Fulmer hit .436 with six home runs and drove in 43 runs. His quest to become an all-around player was complete because his brilliance on the mound is why he is The Oklahoman's Big All-City Baseball Player of the Year.
Called in against all the top opponents, Fulmer went 10-2 with a minuscule 0.72 ERA. He had 127 strikeouts in 68 innings.
His arm gets all the attention, but Fulmer said the biggest difference this season was in his legs. He's grown more than five inches in his time at Deer Creek, but he hadn't put on any weight. He put on 20 pounds going into this year.
“He became a better athlete,” Moore said. “He worked really hard in the weight room and with his agility.”
Fulmer was destined to be a Razorback, but his performances have made him a name to watch in Monday's MLB Draft.
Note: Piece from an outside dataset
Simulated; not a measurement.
{"material": "amorphous SiO₂/largely crystalline HfO₂ with an oxide layer of 75% Tc and 25% Ge", "family": "dipole layers between amorphous silica and largely crystalline hafnia", "design": {"dopant": "Ge", "codopant": "Tc", "share": 75}, "added_cations_1e14_per_cm2": {"Ge": 1.81, "Tc": 5.44}, "method": "Learned potentials made this structure. NEP89 quenched the two films, and PET-MAD relaxed them, and then, with every mass set to 25 u, melted the middle of the stack at 5000 K, held it at 3200 K for 4.5 ps, cooled it to 1400 K in 9 ps and then to 100 K, and relaxed it. r²SCAN at 500 eV (PAW, Γ point, dipole correction) then relaxed it for up to 12 steps, towards 0.12 eV/Å. Atoms tagged 0 stayed where the potentials put them, and those tagged 2 moved as one body. The undoped stacks' and crystalline oxides' values were calculated beforehand in the DFT code, with the same PAW files. A threshold shift is the vacuum step of a blank, which is the same stack with a layer of HfO₂, less this stack's. In trials with Tc alone, no chain of bonds joined the silica to the hafnia in 8 of 11 cells. The shift of such a cell is that of two separate faces with the oxide between them, and not of a bonded gate stack.", "check_against_measurements": "This method missed its check: for six elements, differences between mean shifts were 0.32 V off, where 0.25 was allowed and predicting no change gives 0.44. That supports a large change's direction, and not its size. The other quantities are unchecked. No measured shift was compared for Ge. No measured shift was compared for Tc.", "limits": "There is no silicon channel, gate metal or fixed charge, and the layer was put at the interface by hand. The potentials have no explicit long-range electrostatics. PET-MAD's energies favour large dipoles more than r²SCAN's do, so it probably exaggerates differences between layers. The slab's free faces can set its gap. The melt's height is fixed by an assumed volume for each oxide, which the added thickness mostly repeats.", "note": "This is one small glass. Its step scatters from glass to glass by 0.6 to 1.2 V, depending on the layer, so only the mean of many is a prediction. A state's shares are as the DFT code divides it among the atoms, and another division would give other shares.", "zero_of_the_shifts": "The blank only adds HfO₂ to HfO₂, which should shift nothing, yet its vacuum step lies 0.26 ± 0.05 V from that of the stack with no layer, for an unknown cause. So the zero of these shifts is unsure by about that much, and those from the blank were mostly more negative than the measured ones.", "r2SCAN": {"vacuum_step_hafnia_less_silica_eV": -2.67, "slab_gap_eV": 1.122, "highest_filled_state_shares": {"O": 0.97, "Si": 0.03, "Hf": 0.0, "Tc": 0.0, "Ge": 0.0}, "lowest_empty_state_shares": {"O": 0.46, "Si": 0.0, "Hf": 0.04, "Tc": 0.5, "Ge": 0.0}, "threshold_shift_V": 1.379, "largest_force_left_eV_per_angstrom": 0.401, "dopants": {"Ge": {"effective_coordination_number": 3.89, "oxygen_bond_angstrom": 1.753, "share_of_its_oxygens_on_Si": 0.0, "share_of_its_oxygens_on_Hf": 0.57}, "Tc": {"effective_coordination_number": 4.09, "oxygen_bond_angstrom": 1.736, "share_of_its_oxygens_on_Si": 0.0, "share_of_its_oxygens_on_Hf": 0.37}}, "Si_O_Si_bridges": 48, "oxygens_on_one_Si": 0, "O_O_bonds": 0}, "structure_from_the_learned_potentials": {"cell_angstrom": [10.5, 10.5, 32.0], "elements": "O Si O Si O O O Si Si Si Si O O O O O O O Si O O O O O O O O Si Si O O O Si Si Si Si O O O O O Si O Si Si O O Si O O O Si Si Si O O Si O O O O O O O O O O Si Si O O Si O O O Hf Hf O O O O Hf Hf O O Hf O O O Hf Hf O Hf O O O O O O Hf Hf Hf O Hf Hf O O O O O O O O O Hf Hf Hf O O O O Hf Hf O O O Hf O O Hf O Hf Hf O Hf O O O O Hf O O O O O Tc O Tc Tc O Tc O O Tc O O Tc O O Ge O O O O Ge O O O O O O O O O O O O", "tags": "000111001000100001110011001000101100001100001110000111111100111110111110122111221122221221111121112222111211111111122221222222111121212122122222111111111111111111111111111111111", "positions_angstrom": [[5.39, 8.342, 5.977], [2.246, 3.444, 6.061], [2.34, 6.485, 8.045], [2.395, 8.985, 11.679], [9.038, 5.305, 10.783], [6.235, 9.272, 12.764], [1.194, 2.421, 5.343], [0.856, 8.887, 6.559], [7.701, 4.604, 10.208], [4.861, 2.137, 6.675], [2.404, 6.354, 6.416], [0.125, 1.775, 7.668], [9.786, 9.407, 10.408], [1.341, 10.381, 6.122], [5.27, 7.155, 8.292], [6.27, 3.005, 6.687], [5.158, 4.375, 8.536], [3.086, 3.848, 9.901], [1.748, 1.369, 11.327], [5.604, 6.729, 12.781], [3.773, 2.955, 5.768], [7.704, 4.504, 8.571], [8.792, 10.003, 12.758], [3.818, 5.046, 12.033], [3.962, 6.274, 6.047], [1.108, 8.76, 8.157], [2.374, 8.084, 10.319], [6.443, 4.4, 7.54], [5.823, 9.786, 6.59], [7.312, 9.922, 6.002], [7.414, 10.403, 10.577], [1.628, 7.661, 5.821], [5.438, 5.268, 12.107], [6.389, 2.678, 11.748], [0.986, 2.712, 8.648], [5.941, 8.342, 9.148], [6.418, 5.698, 6.548], [5.719, 9.681, 8.219], [2.712, 0.065, 11.402], [0.907, 8.945, 12.377], [4.353, 1.982, 8.226], [0.433, 1.247, 6.165], [5.031, 0.62, 6.117], [8.786, 10.09, 6.554], [10.178, 9.927, 11.915], [5.243, 8.324, 10.586], [3.619, 8.45, 12.596], [1.553, 7.498, 9.058], [9.752, 8.802, 6.291], [9.444, 0.815, 5.702], [1.853, 4.984, 5.726], [2.623, 4.147, 11.427], [0.068, 5.196, 10.278], [5.178, 8.191, 12.208], [0.3, 0.933, 11.919], [2.342, 2.68, 12.094], [7.29, 10.363, 12.214], [5.18, 2.546, 10.649], [0.121, 3.906, 9.295], [8.699, 10.322, 8.17], [7.573, 8.197, 9.284], [6.354, 5.384, 10.737], [6.004, 3.895, 12.78], [0.305, 6.622, 9.569], [1.561, 1.71, 9.763], [2.088, 3.343, 7.66], [1.226, 4.981, 11.408], [8.407, 9.581, 9.573], [4.438, 3.164, 9.336], [7.678, 3.114, 10.863], [6.679, 1.325, 12.563], [5.295, 6.881, 6.69], [4.55, 5.311, 18.163], [7.756, 0.528, 26.653], [7.428, 9.278, 24.839], [4.641, 5.73, 22.59], [4.843, 6.889, 19.428], [3.381, 5.792, 20.881], [10.196, 0.533, 26.602], [4.899, 9.285, 24.643], [4.402, 2.565, 18.092], [4.716, 9.194, 22.482], [1.065, 4.028, 25.128], [2.505, 4.027, 26.655], [4.946, 7.533, 26.601], [8.901, 5.778, 26.228], [8.803, 0.473, 22.633], [7.756, 4.028, 26.657], [2.178, 2.278, 24.84], [9.928, 2.334, 22.506], [7.298, 4.113, 21.292], [0.738, 2.46, 20.982], [7.37, 7.518, 21.246], [5.961, 0.557, 23.058], [2.506, 0.527, 26.654], [6.013, 2.255, 21.155], [8.497, 5.808, 21.026], [0.799, 0.64, 22.887], [7.428, 2.28, 24.841], [3.65, 5.778, 26.229], [3.651, 9.277, 26.228], [6.315, 4.03, 25.13], [1.41, 9.2, 21.45], [9.875, 5.809, 22.554], [10.119, 9.26, 22.531], [2.178, 9.278, 24.84], [4.008, 8.286, 20.712], [6.633, 7.562, 19.346], [0.805, 7.461, 22.948], [3.484, 4.023, 22.761], [8.765, 4.033, 22.79], [6.013, 4.104, 22.98], [8.823, 7.633, 22.788], [9.179, 8.827, 17.919], [4.543, 2.19, 22.496], [1.064, 0.528, 25.129], [8.902, 2.279, 26.23], [10.196, 4.034, 26.598], [10.15, 2.285, 24.644], [8.976, 8.988, 20.718], [7.756, 7.528, 26.654], [1.066, 7.528, 25.126], [8.901, 9.278, 26.229], [2.505, 7.527, 26.652], [10.15, 9.288, 24.643], [10.149, 5.787, 24.643], [7.244, 0.665, 21.412], [0.791, 4.026, 22.983], [6.332, 9.391, 21.228], [1.889, 0.718, 20.933], [2.178, 5.777, 24.84], [2.068, 4.037, 21.274], [6.315, 7.528, 25.128], [6.035, 7.459, 22.944], [6.315, 0.528, 25.128], [5.525, 10.476, 17.961], [7.428, 5.778, 24.842], [10.197, 7.533, 26.599], [9.774, 2.793, 18.358], [3.651, 2.277, 26.23], [4.9, 2.284, 24.646], [4.946, 4.032, 26.601], [4.946, 0.53, 26.6], [4.899, 5.787, 24.645], [7.207, 3.818, 19.281], [8.3, 7.67, 16.762], [5.915, 5.788, 20.989], [3.464, 3.939, 17.877], [6.987, 1.762, 15.546], [1.913, 7.547, 19.617], [2.136, 7.402, 21.276], [3.043, 0.006, 19.276], [2.928, 4.095, 16.296], [0.275, 2.044, 17.039], [4.04, 8.133, 17.929], [5.363, 2.129, 15.281], [3.955, 9.894, 17.907], [7.274, 0.135, 15.178], [8.537, 2.396, 20.899], [8.113, 2.417, 18.895], [3.526, 0.321, 22.294], [1.885, 1.975, 17.572], [3.362, 7.481, 22.837], [7.978, 0.59, 19.306], [9.363, 9.915, 19.256], [2.202, 4.168, 19.079], [0.326, 0.234, 19.556], [6.672, 8.004, 16.501], [7.422, 2.092, 17.258], [7.974, 2.735, 14.591], [9.086, 7.785, 15.285], [0.224, 3.004, 15.673], [3.256, 10.362, 16.462], [10.207, 0.512, 16.624], [3.211, 2.344, 20.926], [0.904, 5.833, 21.17], [8.453, 6.086, 17.299]]}, "structure_after_r2SCAN": {"cell_angstrom": [10.5, 10.5, 32.0], "elements": "O Si O Si O O O Si Si Si Si O O O O O O O Si O O O O O O O O Si Si O O O Si Si Si Si O O O O O Si O Si Si O O Si O O O Si Si Si O O Si O O O O O O O O O O Si Si O O Si O O O Hf Hf O O O O Hf Hf O O Hf O O O Hf Hf O Hf O O O O O O Hf Hf Hf O Hf Hf O O O O O O O O O Hf Hf Hf O O O O Hf Hf O O O Hf O O Hf O Hf Hf O Hf O O O O Hf O O O O O Tc O Tc Tc O Tc O O Tc O O Tc O O Ge O O O O Ge O O O O O O O O O O O O", "tags": "000111001000100001110011001000101100001100001110000111111100111110111110122111221122221221111121112222111211111111122221222222111121212122122222111111111111111111111111111111111", "positions_angstrom": [[5.39, 8.342, 5.977], [2.246, 3.444, 6.061], [2.34, 6.485, 8.045], [2.388, 8.988, 11.677], [9.047, 5.302, 10.79], [6.22, 9.312, 12.768], [1.194, 2.421, 5.343], [0.856, 8.887, 6.559], [7.713, 4.607, 10.204], [4.861, 2.137, 6.675], [2.404, 6.354, 6.416], [0.125, 1.775, 7.668], [9.776, 9.42, 10.419], [1.341, 10.381, 6.122], [5.27, 7.155, 8.292], [6.27, 3.005, 6.687], [5.158, 4.375, 8.536], [3.099, 3.839, 9.908], [1.742, 1.372, 11.331], [5.604, 6.75, 12.765], [3.773, 2.955, 5.768], [7.704, 4.504, 8.571], [8.783, 10.002, 12.772], [3.837, 5.031, 12.043], [3.962, 6.274, 6.047], [1.108, 8.76, 8.157], [2.37, 8.076, 10.328], [6.443, 4.4, 7.54], [5.823, 9.786, 6.59], [7.312, 9.922, 6.002], [7.414, 10.437, 10.578], [1.628, 7.661, 5.821], [5.452, 5.28, 12.103], [6.406, 2.691, 11.755], [0.986, 2.712, 8.648], [5.941, 8.342, 9.148], [6.418, 5.698, 6.548], [5.719, 9.681, 8.219], [2.702, 0.066, 11.395], [0.901, 8.946, 12.384], [4.353, 1.982, 8.226], [0.433, 1.247, 6.165], [5.031, 0.62, 6.117], [8.786, 10.09, 6.554], [10.175, 9.932, 11.923], [5.236, 8.342, 10.585], [3.615, 8.469, 12.606], [1.553, 7.498, 9.058], [9.752, 8.802, 6.291], [9.444, 0.815, 5.702], [1.853, 4.984, 5.726], [2.634, 4.143, 11.428], [0.075, 5.195, 10.276], [5.172, 8.216, 12.2], [0.296, 0.938, 11.934], [2.346, 2.678, 12.104], [7.292, 10.389, 12.208], [5.192, 2.548, 10.665], [0.121, 3.906, 9.295], [8.699, 10.322, 8.17], [7.571, 8.21, 9.307], [6.367, 5.387, 10.738], [6.036, 3.915, 12.79], [0.306, 6.622, 9.57], [1.556, 1.719, 9.773], [2.088, 3.343, 7.66], [1.239, 4.979, 11.402], [8.403, 9.597, 9.576], [4.451, 3.158, 9.339], [7.689, 3.117, 10.86], [6.733, 1.362, 12.609], [5.295, 6.881, 6.69], [5.335, 6.168, 18.734], [8.559, 1.337, 27.21], [8.231, 10.087, 25.396], [5.492, 6.533, 23.131], [5.655, 7.746, 19.96], [4.205, 6.646, 21.439], [11.0, 1.342, 27.159], [5.702, 10.093, 25.2], [5.148, 3.463, 18.434], [5.565, 10.016, 23.046], [1.868, 4.837, 25.685], [3.308, 4.835, 27.212], [5.749, 8.341, 27.158], [9.705, 6.587, 26.785], [9.61, 1.208, 23.227], [8.559, 4.837, 27.214], [2.982, 3.087, 25.397], [10.743, 3.143, 23.087], [8.156, 4.872, 21.821], [1.569, 3.281, 21.559], [8.183, 8.306, 21.776], [6.779, 1.381, 23.608], [3.309, 1.336, 27.211], [6.799, 3.058, 21.679], [9.337, 6.596, 21.559], [1.616, 1.419, 23.426], [8.231, 3.088, 25.398], [4.453, 6.586, 26.786], [4.454, 10.085, 26.785], [7.118, 4.838, 25.686], [2.324, 9.976, 22.029], [10.674, 6.61, 23.122], [10.894, 10.085, 23.086], [2.981, 10.087, 25.397], [4.812, 9.094, 21.294], [7.446, 8.4, 19.89], [1.605, 8.291, 23.504], [4.313, 4.843, 23.296], [9.584, 4.885, 23.381], [6.849, 4.9, 23.513], [9.63, 8.446, 23.326], [10.057, 9.893, 18.324], [5.376, 3.009, 23.047], [1.868, 1.337, 25.686], [9.705, 3.087, 26.787], [11.0, 4.842, 27.156], [10.954, 3.094, 25.201], [9.791, 9.785, 21.224], [8.56, 8.337, 27.211], [1.869, 8.337, 25.683], [9.704, 10.087, 26.786], [3.309, 8.335, 27.209], [10.953, 10.096, 25.2], [10.952, 6.596, 25.2], [8.07, 1.502, 21.967], [1.61, 4.866, 23.525], [7.164, 10.195, 21.799], [2.732, 1.56, 21.482], [2.981, 6.585, 25.397], [2.91, 4.839, 21.813], [7.118, 8.337, 25.685], [6.838, 8.261, 23.496], [7.118, 1.336, 25.685], [6.342, 11.432, 18.43], [8.232, 6.586, 25.399], [11.0, 8.342, 27.156], [10.544, 3.424, 18.849], [4.454, 3.086, 26.787], [5.704, 3.092, 25.203], [5.749, 4.841, 27.158], [5.75, 1.338, 27.157], [5.702, 6.595, 25.202], [8.045, 4.489, 19.777], [9.367, 8.456, 17.326], [6.747, 6.594, 21.514], [4.211, 4.851, 18.352], [7.591, 2.311, 15.83], [2.731, 8.374, 20.174], [2.921, 8.23, 21.849], [3.881, 0.894, 19.804], [3.662, 5.184, 16.809], [1.025, 3.099, 17.34], [4.914, 9.051, 18.485], [5.993, 2.81, 15.731], [4.784, 10.808, 18.414], [7.671, 0.636, 15.698], [9.328, 3.161, 21.656], [8.799, 3.142, 19.077], [4.353, 1.134, 22.838], [2.638, 3.006, 17.879], [4.152, 8.269, 23.394], [8.77, 1.453, 19.818], [10.169, 10.774, 19.805], [3.0, 5.01, 19.632], [1.155, 0.997, 20.222], [7.718, 8.543, 17.037], [8.346, 2.902, 17.408], [8.467, 3.007, 14.582], [10.161, 8.513, 15.855], [0.864, 4.332, 16.234], [4.032, 11.214, 16.983], [11.078, 1.641, 16.636], [4.042, 3.166, 21.468], [1.773, 6.696, 21.748], [9.729, 6.993, 18.066]]}, "run_times": ["melt and quench of 2 cells with the learned potential PET-MAD, 64 runs (177 atoms): 2,318 to 9,558 s each on 4 vCPUs (AMD EPYC, Intel Xeon).", "r²SCAN relaxation, 124 runs (177 atoms): 171 to 2,116 s each on 16 vCPUs (AMD EPYC, Intel Xeon).", "HSE06 single point, 3 runs (177 atoms): 938 to 993 s each on 16 vCPUs (AMD EPYC)."]}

Fulmer said it's always been his dream to play professional baseball, but he has no idea about what he's going to do when selected. He said he's just enjoying the ride.
No matter what Fulmer chooses to do, Moore knows Fulmer will be able to handle what comes his way.
“Mentally he's mature enough to do whatever he wants to do,” Moore said. “If he wants to go professional, he can hang with the 24-26-year-old guys out there.
“And if he chooses to go to Arkansas, I truly believe he'll be one of the three arms in their rotation. He's going to be a big-time contributor one way or another.”